It's wildfire season, and researchers hope to be in the midst of such blazes, during the month of September. Scientists funded by the National Science Foundation (NSF) and affiliated with the National Center for Atmospheric Research (NCAR) in Boulder, Colorado, will fly a highly instrumented C-130 research aircraft around and over dangerous wildfires that may ignite this season in the United States. The airplane is reserved for four or five flights over a six-week period out of Jefferson County Airport, northwest of Denver.

"The goal of the research is to understand wildfire behavior well enough to predict the course of a particular fire," says Cliff Jacobs, program manager in NSF's atmospheric sciences division, which funds NCAR. "The flights will test a unique set of remote-sensing tools to determine their combined effectiveness in depicting fires." In addition, chemists will analyze emissions from the burning biomass.

"We're most interested in understanding the violent, unpredictable fires that kill firefighters," says Larry Radke, NCAR co-principal investigator of the Wildfire Experiment (WiFE). "We need to be able to predict the course of a dangerous fire to develop the most effective strategy for suppressing it, while considering the resources available for firefighting."

WiFE is funded by the National Science Foundation, which also sponsors NCAR and owns the NCAR-operated research aircraft. The NSF/NCAR C-130 has the speed, range and endurance to improve researchers' chances of getting to a fire in time to observe it during a dramatic and dangerous phase. The plane will circle the fires at 150 knots or less, cruising between the lowest safe minimum altitude and 10,000 feet.

Wildfires typically burn five million acres in the U.S. annually, costing hundreds of millions of dollars. And the price tag can only grow larger as urban sprawl encroaches on forests nationwide, say experts. According to Radke, large, violent wildfires often generate their own controlling weather. The released heat can spawn deep convection, even thunderstorms, with strong and dangerous winds. So-called fire whirls, cousins of tornadoes, hurl flaming logs and other burning debris to locations miles away, setting other areas ablaze.

Among the research aircraft's heat-sensing instruments will be the new Thermacam, a digital high-resolution infrared imager with a sensing range between -40 and 2,000 degrees Celsius.
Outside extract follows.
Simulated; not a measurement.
{"formula": "CuGaF5", "space_group": "Immm", "property": "relaxed structure and formation energy", "method": {"name": "r²SCAN+U (U = 3 eV on Cu)", "program": "dft", "known_error": "On oxides, oxysalts and halides of mono- and divalent Cu in our tests, each left out of the fit of its elements' energies, it missed measured formation enthalpies by 0.02 eV per atom on average. Its competing phases and elements may have used any of our builds. Put on one zero, their energies agreed within 0.13 meV per atom in nine of ten, but about one magnetic run in fifty ended in another state."}, "notes": ["A learned potential took the relaxation's first steps, and DFT finished it. No distortion of lower symmetry was looked for, except any that an order of spins or orbitals brings, so the crystal may be unstable against one.", "The hull is built from a list of measured and predicted phases of these elements, in the same method. Most of those were relaxed by a learned potential and then loosely by DFT, which in a few left the potential's cell as it was.", "The energies of the metals with a U, and of O₂, F₂ and Cl₂, each have a shift that is fitted to measured formation enthalpies.", "A label such as F1 counts that element's sites, in the structure's order.", "The formation energy is relative to Cu's fitted energy, α-Ga and F₂'s fitted energy.", "Our list of phases has no other structure of this formula, so none was compared.", "Its gap is called direct or indirect in the zone of the magnetic cell, which is twice as large as the crystal's primitive cell and folds its bands.", "In our tests on five chlorides and bromides, the gap in r²SCAN with a U was up to 1.5 eV too narrow. We have tested no fluoride, whose gap may be several eV too narrow.", "r²SCAN+U can choose the wrong magnetic order, or give one to a crystal that really has none."], "caution": "Some of these results are doubtful; see the notes after them.", "structure": {"cell": {"a": 3.695, "b": 6.224, "c": 7.463}, "sites": [["Cu", "2a", 0, 0, 0], ["Ga", "2c", 0.5, 0.5, 0], ["F", "2d", 0.5, 0, 0.5], ["F", "4h", 0, 0.301, 0.5], ["F", "4i", 0, 0, 0.2463]], "relaxed_in": "r²SCAN+U (U = 3 eV on Cu)", "before_relaxation": {"source": "a calculated one from the Alexandria database", "space_group": "Immm", "cell": {"a": 3.756, "b": 6.339, "c": 7.563}, "sites": [["Cu", "2a", 0, 0, 0], ["Ga", "2c", 0.5, 0.5, 0], ["F", "2d", 0.5, 0, 0.5], ["F", "4h", 0, 0.3004, 0.5], ["F", "4i", 0, 0, 0.2457]]}}, "values": {"formation_energy_eV_per_atom": -2.418, "energy_above_hull_meV_per_atom": 54, "band_gap_eV": 3.16, "gap_is_direct": true, "least_direct_gap_eV": 3.16, "density_g_per_cm3": 4.42, "volume_Å3_per_atom": 12.26, "magnetic_order": "antiferromagnetic", "kind_of_order_is_decided_in_this_method": true, "net_moment_μB_per_formula_unit": 0.0, "dimensions_of_bonding": 3, "is_polar": false, "nearest_neighbours_Å": {"Cu–F": 1.84, "Ga–F": 1.85}, "neighbours": {"Cu": "6 F (2 at 1.84 and 4 at 2.22 Å, the nearest two 180° apart)", "Ga": "6 F (2 at 1.85, 2 at 1.87 and 2 at 1.89 Å) [GaF₆ octahedron]", "F1": "2 Ga at 1.85 Å (180° apart)", "F2": "1 Ga at 1.87 Å and 2 Cu at 2.22 Å", "F3": "1 Cu at 1.84 Å and 1 Ga at 1.89 Å (Cu–F–Ga 180°)"}, "shortest_distances_of_other_pairs_Å": {"Cu–Ga": 3.62, "Cu–Cu": 3.7, "Ga–Ga": 3.7}, "lowest_mixture_of_other_formulas": [{"formula": "GaF3", "space_group": "R-3c", "share_of_atoms": 0.571, "formation_energy_eV_per_atom": -2.918, "structure_is_from": "the Materials Project"}, {"formula": "CuF2", "space_group": "P2_1/c", "share_of_atoms": 0.429, "formation_energy_eV_per_atom": -1.878, "structure_is_from": "the Materials Project"}], "energy_above_that_mixture_meV_per_atom": 54}, "notes_on_the_results": {"notes": ["Through its 6 F, Cu shares edges with 2 Cu, and corners with 6 Ga. Through its 6 F, Ga shares corners with 6 Cu and 2 Ga (Ga–F–Ga 180°).", "Occupations of the d shells' natural orbitals, out of 1 for each spin, with U = 3 eV on Cu: Cu, majority 1.00 × 2, 0.99 × 2, 0.98 and minority 1.00 × 3, 0.99, 0.17.", "The electrons with a U may settle in several states, and this is the lowest that a search found in this cell."]}, "run_times": {"relaxation_and_ground_state": ["The learned potential PET-MAD, first guess at the structure, which DFT may not use (7 atoms): 14 s on 4 vCPUs (AMD EPYC).", "r²SCAN+U single point, 17 runs: from 4 s (7 atoms, 96 k-points, light settings) to 19 s (7 atoms, 500 k-points, spin-polarised) on 4 vCPUs (AMD EPYC), summing to 2.7 min.", "r²SCAN+U single point, 2 runs (spin-polarised): 10 s (28 atoms, 36 k-points, light settings) and 13 s (14 atoms, 250 k-points) on 16 vCPUs (AMD EPYC).", "r²SCAN+U search for the lowest filling of the orbitals, 2 runs (spin-polarised, light settings): 5 s (14 atoms, 18 k-points) and 8 s (7 atoms, 32 k-points) on 4 vCPUs (AMD EPYC).", "r²SCAN+U relaxation (7 atoms, 96 k-points, spin-polarised, 6 steps): 16 s on 4 vCPUs (AMD EPYC).", "r²SCAN+U single point with band energies, 2 runs (14 atoms, 250 k-points, spin-polarised): 14 s (bands at 38 k-points) and 23 s (bands at 109 k-points) on 16 vCPUs (AMD EPYC).", "Together these used 30 vCPU-minutes."]}}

Fires can reach 1,200 degrees C; a glowing candle tip, about 700. The Thermacam stares out of an opening in one of the airplane's windows and straight through smoke. The result is color video images of hot, swirling air and flames, detailing their motion, size, structure, and temperature. Other instruments aboard the C-130 include a passive microwave imager, an electric field meter, and a fire-imaging spectrometer. The microwave imager targets areas of woody, fire-feeding vegetation such as mesquite, which is common in the southwest. Spotting the blaze's next meal can help observers determine its future path.

The National Aeronautics and Space Administration (NASA)'s Ames Research Center and the U.S.D.A. Forest Service's Riverside Fire Research Laboratory will provide additional scientists, observers, and instruments. The Rocky Mountain Area Aviation and Fire Coordination Center will help the scientists decide which fires to observe and coordinate flights around the fires.